Convertible securities are "products" that can be converted into other securities. The conversion is carried out under conditions and at predetermined prices on the issue date. Several types of convertible securities are traded on TASE, including option warrants and convertible bonds.
A warrant is a convertible security that allows the purchase of a share in two installments - at the time of the purchase and upon its realization (conversion) per share. The option warrant gives the holder the right to purchase a share at a predetermined price published in the Company's prospectus ("the exercise price").
- If the exercise price is lower than the share price in the market - it would be more profitable for the investor to exercise the options
- If the exercise price is higher than the share price in the market - It would not be profitable for the investor not to exercise the option
Each warrant traded on a stock exchange has a limited life span, usually between one and four years, after which it expires.

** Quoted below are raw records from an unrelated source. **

Formula & Symmetry & Method & Valence band maximum below the vacuum level [eV] \\
\hline
tetragonal Be$_{4}$ZnTe$_{5}$(121) surface & I$\bar{4}$ & ML-r2SCAN+rVV10 & 5.59 \\
cubic calcium indate(100) surface & Fd$\bar{3}$m & ML-DFT (r2SCAN) & 5.43 \\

ML-r2SCAN with HSE06 band edges predicts that a Hf$_\text{La}$ center in La$_{6}$S$_{14}$Ti$_{3}$ (P3) (remark: further charges may be stable) has a charge-state transition level (-/0) under the CBM of 0.06 eV.
ML-r2SCAN with HSE06 band edges predicts that interstitial O in Sr2AlSbO5 (P21/c) (remark: further charges may be stable) has a charge-state transition level (-/0) under the CBM of 2.18 eV.
ML-r2SCAN with HSE06 band edges predicts that a Se$_\text{P}$ center in Li$_{3}$P$_{7}$ (P2$_{1}$2$_{1}$2$_{1}$) (remark: further charges may be stable) has a charge-state transition level (-/0) under the CBM of 1.06 eV.
ML-HSE06 hybrid DFT predicts that a F$_\text{i}$ center in F$_{10}$KY$_{3}$ (Fm$\bar{3}$m) (remark: further charges may be stable) has a charge-state transition level (-/0) under the CBM of 6.68 eV.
ML-r2SCAN+rVV10 predicts that the (201) surface of trifluorophosphine (PF3) [Fd-3] has a surface energy σ of 0.06 J/m^2. ML-r2SCAN+rVV10 gives the (10-12) surface of Sr3GaSb3 [P63/m] a surface energy σ of 0.61 J/m^2.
Neural-network predictions for materials that may not exist.

compound & space group & system & method & ionization potential [eV] \\
\hline
orthorhombic CaGaPTe & Pmn2_1, No. 31 & (130) face & ML-r²SCAN+rVV10 & 4.60 \\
ML-r²SCAN gives Sr3AlGaAs4 (P2, #3) an effective mass of a hole (m*_h) of 0.56 m_0.
ML-r2SCAN, averaged at 300 K, over all directions predicts that CaIn2SnO6 (R3, #146) has a ⟨m_h*⟩ of 6.1 m_0.
ML-HSE06 with spin-orbit coupling where it matters, averaged at 300 K, over all directions gives KHgInSe3 (Cm, #8) an average hole effective mass (HSE06) of 0.70 m_0.
ML-r2SCAN+U gives MgMnF6 (P-31c, #163) an effective mass of a hole (m*_h) of 12.9 m_0.
ML-r2SCAN+rVV10 gives ordered InTe0.5Se2.5 (P21212, #18) an effective mass of a hole (m*_h) of 1.50 m_0.
ML-r2SCAN+rVV10, without spin-orbit coupling, averaged at 300 K, over all directions predicts that NaTlS3 (Cmc21, #36) has a ⟨m_h*⟩ of 1.16 m_0.
ML-r2SCAN+U gives CuNiPt2O6 (Pbcm, #57) an effective mass of a hole (m*_h) of 3.3 m_0.
ML-r²SCAN gives Rb2ClF (Fm-3m) an effective mass of a hole (m*_h) of 4.2 m_0.
ML-r2SCAN+rVV10 gives C6H4AgClO2 (P21/c, #14) an effective mass of a hole (m*_h) of 4.9 m_0.
ML-r²SCAN gives Ce3CrN6 (Cmc21, #36) an effective mass of a hole (m*_h) of 2.51 m_0.
ML-r²SCAN predicts that RuTaO3N (P21, #4) has an effective mass of a hole (m*_h) of 3.01 m_0.
ML-r2SCAN+rVV10 predicts that Cs3K3Zr3Ag4Se9S2 (C2/c) has an effective mass of a hole (m*_h) of 1.48 m_0.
# Neural-network predictions for known or invented materials (not simulated directly)

ML-r2SCAN, quasi-harmonic to first order run on Ni3ZnCd2 (space group I41/amd, no. 141) finished: r²SCAN orientation-averaged coefficient of linear thermal expansion at room temperature = 15.3 10⁻⁶/K
ML-r2SCAN, quasi-harmonic to first order run on HfY3Re6Pd2 (space group P3m1, no. 156) finished: r²SCAN orientation-averaged coefficient of linear thermal expansion at room temperature = 6.4 10⁻⁶/K
ML-r²SCAN run on ZrSi12 (space group Fm-3m, no. 225) finished: αV/3 at room temperature = 4.2 10⁻⁶/K
ML-r2SCAN, quasi-harmonic to first order run on Ti2Ge2O7 (space group Ama2, no. 40) finished: r²SCAN orientation-averaged coefficient of linear thermal expansion at room temperature = 3.3 10⁻⁶/K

# Output of a DFT surrogate for materials that may not exist (not calculations)

ML-r²SCAN+rVV10 and r²SCAN predicts that MnAs2S6 (space group R3, No. 146) has a longitudinal g_max of 28 mV m/N.
ML-r²SCAN gives Y3Si2Al9 (space group Immm) a resistivity × MFP, worst axis of 22.9 ×10⁻¹⁶ Ω m².
ML-r²SCAN+U+rVV10 predicts that C10H26Co3N4O20P4 (space group P-1, No. 2) has an E(next same-spin CB) − E(lowest CB) of 0.07 eV.
ML-r²SCAN gives Sc2Ag2Lu (space group I4/mmm, No. 139) an optical reflectivity R at 633 nm of 52.1 %.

Formula, Space group, Functional, Reflectance (450 nm) [%]
Zr2NiAs2, P63/mmc, ML-r2SCAN, 45.8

A stock obtained from the exercise of a warrant is a new stock that the company issues for the investor. The exercise of the option for the company is the raising of additional money. The option holder may exercise his right during the life of the option. At the end of the life of the option, its validity expires, it cannot be converted into a share and cannot be traded.
There are also options that allow conversion to other securities, such as bonds or convertible bonds.
A call option gives its holder the right to purchase a share at a predetermined price for a limited period of time. In this case, however, the share obtained at exercise is an existing share held by another shareholder. Upon exercise, the share is transferred from its owners to the entity exercising the purchase option. For example, when El-Al was privatized, the government issued shares and call options, which were ultimately exercised and completed privatization.
A convertible bond is, in effect, a bond combined with an option convertible into a share. The conversion is carried out according to a predetermined ratio and published in the prospectus, which reflects the number of convertible bonds that must be converted in order to receive one share (the "Conversion Ratio") The advantage of convertible bonds is that they combine a chance of profit on the stock track, with the share rising, with limited risk in the bond track, when the stock falls.
Convertible bonds also have a limited and known lifetime, at the end of which the investor can receive the investment back plus the interest payments owed to holders of ordinary bonds or convert the bonds into shares at the conversion rate. The issue of convertible bonds enables the company to raise loans at lower interest rates than regular bonds due to the additional option that the investor receives.